EXERCISE PROMPT =>
Using the passage below about two border lakes on the Rio Grande, give a short answer to each of these:
1. How far is Lake Amistad from Del Rio, and in which direction?
2. According to the San Antonio Express-News, how many presumed Zeta drug gang members did Mexican marines kill on May 8?
3. How many National Guard troops did Perry ask the federal government to send to Texas?

PROVIDED PASSAGE =>
The lakes are man-made reservoirs about 200 miles apart on the Rio Grande; the international boundary runs down the center of the river channel. According to Alan Cox, superintendent of the Amistad National Recreation Area, Lake Amistad, 12 miles northwest of Del Rio, has had no cartel-tied deaths.
But on Falcon Lake, about 40 miles east of Laredo, an American jet skiier was gunned down last fall. Stratfor, an Austin intelligence firm, subsequently speculated that the man, who had been viewing Mexican ruins with his wife, was murdered by low-level members of Los Zetas, a drug trafficking group, who were trying to protect the smuggling corridor.
As reported by The Houston Chronicle in October, the ambush by three boatloads was the fifth reported confrontation with "pirates" on the border lake since the spring. It was the first involving a shooting death, followed by a gun chase extending to the U.S. side.
More recently, the San Antonio Express-News reported that on May 8 Mexican marines patrolling the lake killed 12 presumed Zeta drug gang members in a battle that erupted after the military discovered an island drug encampment.
When we sought backup for Gohmert’s statement, his office pointed us to Perry’s Aug. 9 letter to Obama urging additional federal resources to combat "increasing violence" on the border. His three-page letter termed insufficient the approved deployment of "just 286 National Guard personnel" on the 1,200-mile Texas-Mexico border and revisits Perry’s request for the federal government to send 1,000 National Guard troops to Texas and fly unmanned aircraft on the border.
His letter does not mention the Coast Guard.

SOURCE MATERIAL =>
Calculated properties

Formula & Space group & Functional & Result \\
\hline
Cr$_2$ThB$_6$ & Immm, #71 & r2SCAN meta-GGA & Th 6d contribution to N(E$_F$) in states per eV per Th atom 0.12; Th 5f contribution to N(E$_F$) in states per eV per Th atom 0.27; Cr 3d contribution to N(E$_F$) in states per eV per Cr atom 0.82; B 2p contribution to N(E$_F$) in states per eV per B atom 0.078 \\
AlGa$_2$Pt$_4$Y & R$\bar{3}$m, #166 & r2SCAN meta-GGA & Y 4d contribution to N(E$_F$) in states per eV per Y atom 0.34; Pt 5d contribution to N(E$_F$) in states per eV per Pt atom 0.12; Ga 4s contribution to N(E$_F$) in states per eV per Ga atom 0.035; Ga 4p contribution to N(E$_F$) in states per eV per Ga atom 0.21; Al 3p contribution to N(E$_F$) in states per eV per Al atom 0.15 \\
LaRuPtGa2 & P4/nmm & r2SCAN meta-GGA & La 5d contribution to N(E$_F$) in states per eV per La atom 0.56; La 4f contribution to N(E$_F$) in states per eV per La atom 0.098; Ru 4d contribution to N(E$_F$) in states per eV per Ru atom 0.82; Pt 5d contribution to N(E$_F$) in states per eV per Pt atom 0.30; Ga 4s contribution to N(E$_F$) in states per eV per Ga atom 0.060; Ga 4p contribution to N(E$_F$) in states per eV per Ga atom 0.55 \\
LaYCu2Ga2 & P-3m1 & r2SCAN meta-GGA & La 5d contribution to N(E$_F$) in states per eV per La atom 0.90; La 4f contribution to N(E$_F$) in states per eV per La atom 0.094; Y 4d contribution to N(E$_F$) in states per eV per Y atom 0.61; Cu 3d contribution to N(E$_F$) in states per eV per Cu atom 0.14; Ga 4s contribution to N(E$_F$) in states per eV per Ga atom 0.015; Ga 4p contribution to N(E$_F$) in states per eV per Ga atom 0.70 \\
SrCaAg2Zn2 & P-3m1 & r2SCAN meta-GGA & Sr 4d contribution to N(E$_F$) in states per eV per Sr atom 0.69; Ca 3d contribution to N(E$_F$) in states per eV per Ca atom 0.51; Ag 4d contribution to N(E$_F$) in states per eV per Ag atom 0.028; Zn 3d contribution to N(E$_F$) in states per eV per Zn atom 0.004 \\
AlMnAg$_2$Se$_4$ & I$\bar{4}$, #82 & r²SCAN+rVV10 & Ag 4d contribution to N(E$_F$) in states per eV per Ag atom 0.25; Mn 3d contribution to N(E$_F$) in states per eV per Mn atom 0.37; Al 3p contribution to N(E$_F$) in states per eV per Al atom 0.028; Se 4p contribution to N(E$_F$) in states per eV per Se atom 0.57 \\
AuPd$_4$Sb & C2/m, #12 & r2SCAN meta-GGA & Pd 4d contribution to N(E$_F$) in states per eV per Pd atom 0.33; Au 5d contribution to N(E$_F$) in states per eV per Au atom 0.13; Sb 5s contribution to N(E$_F$) in states per eV per Sb atom 0.094; Sb 5p contribution to N(E$_F$) in states per eV per Sb atom 0.49 \\
Sc2Co2CuZn5 & P4/mbm & r2SCAN meta-GGA & Sc 3d contribution to N(E$_F$) in states per eV per Sc atom 0.88; Co 3d contribution to N(E$_F$) in states per eV per Co atom 0.79; Cu 3d contribution to N(E$_F$) in states per eV per Cu atom 0.11; Zn 3d contribution to N(E$_F$) in states per eV per Zn atom 0.014 \\
In$_4$RhY$_5$ & P4/mmm, #123 & r2SCAN meta-GGA & Y 4d contribution to N(E$_F$) in states per eV per Y atom 0.50; Rh 4d contribution to N(E$_F$) in states per eV per Rh atom 0.60; In 5s contribution to N(E$_F$) in states per eV per In atom 0.037; In 5p contribution to N(E$_F$) in states per eV per In atom 0.23 \\
HfY$_4$As$_5$ & I4/m, #87 & r2SCAN meta-GGA & Y 4d contribution to N(E$_F$) in states per eV per Y atom 0.26; Hf 5d contribution to N(E$_F$) in states per eV per Hf atom 0.46; As 4s contribution to N(E$_F$) in states per eV per As atom 0.002; As 4p contribution to N(E$_F$) in states per eV per As atom 0.073 \\
AuPt$_2$Y & I$\bar{4}$m2, #119 & r2SCAN meta-GGA & Y 4d contribution to N(E$_F$) in states per eV per Y atom 0.32; Pt 5d contribution to N(E$_F$) in states per eV per Pt atom 0.12; Au 5d contribution to N(E$_F$) in states per eV per Au atom 0.033 \\
Zr$_6$C$_2$NSe$_3$ & C2/m, #12 & r2SCAN meta-GGA & Zr 4d contribution to N(E$_F$) in states per eV per Zr atom 1.01; C 2p contribution to N(E$_F$) in states per eV per C atom 0.033; N 2p contribution to N(E$_F$) in states per eV per N atom 0.034; Se 4p contribution to N(E$_F$) in states per eV per Se atom 0.14 \\
Zn$_4$Pd$_2$Y & P4$_2$/mnm, #136 & r2SCAN meta-GGA & Y 4d contribution to N(E$_F$) in states per eV per Y atom 0.77; Pd 4d contribution to N(E$_F$) in states per eV per Pd atom 0.13; Zn 3d contribution to N(E$_F$) in states per eV per Zn atom 0.007 \\
Al$_2$Ir$_2$NiCoV$_2$ & P$\bar{4}$m2, #115 & r2SCAN meta-GGA & V 3d contribution to N(E$_F$) in states per eV per V atom 1.19; Co 3d contribution to N(E$_F$) in states per eV per Co atom 0.11; Ni 3d contribution to N(E$_F$) in states per eV per Ni atom 0.82; Ir 5d contribution to N(E$_F$) in states per eV per Ir atom 0.24; Al 3p contribution to N(E$_F$) in states per eV per Al atom 0.096 \\
In$_4$Ag$_3$PdSr$_2$ & P$\bar{4}$m2, #115 & r2SCAN meta-GGA & Sr 4d contribution to N(E$_F$) in states per eV per Sr atom 0.58; Pd 4d contribution to N(E$_F$) in states per eV per Pd atom 0.23; Ag 4d contribution to N(E$_F$) in states per eV per Ag atom 0.062; In 5s contribution to N(E$_F$) in states per eV per In atom 0.055; In 5p contribution to N(E$_F$) in states per eV per In atom 0.71 \\
IrGe & P63/mmc & r2SCAN meta-GGA & Ir 5d contribution to N(E$_F$) in states per eV per Ir atom 0.37; Ge 4s contribution to N(E$_F$) in states per eV per Ge atom 0.050; Ge 4p contribution to N(E$_F$) in states per eV per Ge atom 0.21 \\
AlGaIrRu & Pmmm, #47 & r2SCAN meta-GGA & Ru 4d contribution to N(E$_F$) in states per eV per Ru atom 0.59; Ir 5d contribution to N(E$_F$) in states per eV per Ir atom 0.28; Ga 4s contribution to N(E$_F$) in states per eV per Ga atom 0.007; Ga 4p contribution to N(E$_F$) in states per eV per Ga atom 0.094; Al 3p contribution to N(E$_F$) in states per eV per Al atom 0.11 \\
ScYSb & P4/nmm, #129 & r2SCAN meta-GGA & Y 4d contribution to N(E$_F$) in states per eV per Y atom 0.84; Sc 3d contribution to N(E$_F$) in states per eV per Sc atom 0.82; Sb 5s contribution to N(E$_F$) in states per eV per Sb atom 0.006; Sb 5p contribution to N(E$_F$) in states per eV per Sb atom 0.082 \\
Ga$_2$La$_6$Ge & Immm, #71 & r2SCAN meta-GGA & La 5d contribution to N(E$_F$) in states per eV per La atom 0.96; La 4f contribution to N(E$_F$) in states per eV per La atom 0.086; Ga 4s contribution to N(E$_F$) in states per eV per Ga atom 0.010; Ga 4p contribution to N(E$_F$) in states per eV per Ga atom 0.32; Ge 4s contribution to N(E$_F$) in states per eV per Ge atom 0.021; Ge 4p contribution to N(E$_F$) in states per eV per Ge atom 0.17 \\
ordered Zr$_2$Se$_{2.5}$S$_{0.5}$ & C2/m, #12 & r2SCAN meta-GGA & Zr 4d contribution to N(E$_F$) in states per eV per Zr atom 0.44; Se 4p contribution to N(E$_F$) in states per eV per Se atom 0.10; S 3p contribution to N(E$_F$) in states per eV per S atom 0.018 \\
Ni3Ir & P63/mmc & r2SCAN meta-GGA & Ni 3d contribution to N(E$_F$) in states per eV per Ni atom 1.33; Ir 5d contribution to N(E$_F$) in states per eV per Ir atom 0.95 \\
Ti8V2Ir & C2/m & r2SCAN meta-GGA & Ti 3d contribution to N(E$_F$) in states per eV per Ti atom 0.73; V 3d contribution to N(E$_F$) in states per eV per V atom 0.43; Ir 5d contribution to N(E$_F$) in states per eV per Ir atom 0.13 \\
Pt$_5$Sc$_2$Si$_3$ & Cmc2$_1$, #36 & r2SCAN meta-GGA & Sc 3d contribution to N(E$_F$) in states per eV per Sc atom 0.54; Pt 5d contribution to N(E$_F$) in states per eV per Pt atom 0.23; Si 3p contribution to N(E$_F$) in states per eV per Si atom 0.31 \\
CuCaSrGe$_2$Si & Fmmm, #69 & r2SCAN meta-GGA & Sr 4d contribution to N(E$_F$) in states per eV per Sr atom 0.17; Ca 3d contribution to N(E$_F$) in states per eV per Ca atom 0.19; Cu 3d contribution to N(E$_F$) in states per eV per Cu atom 0.047; Ge 4s contribution to N(E$_F$) in states per eV per Ge atom 0.005; Ge 4p contribution to N(E$_F$) in states per eV per Ge atom 0.16; Si 3p contribution to N(E$_F$) in states per eV per Si atom 0.17 \\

TASK OUTPUT =>
1. 12 miles northwest
2. 12
3. 1,000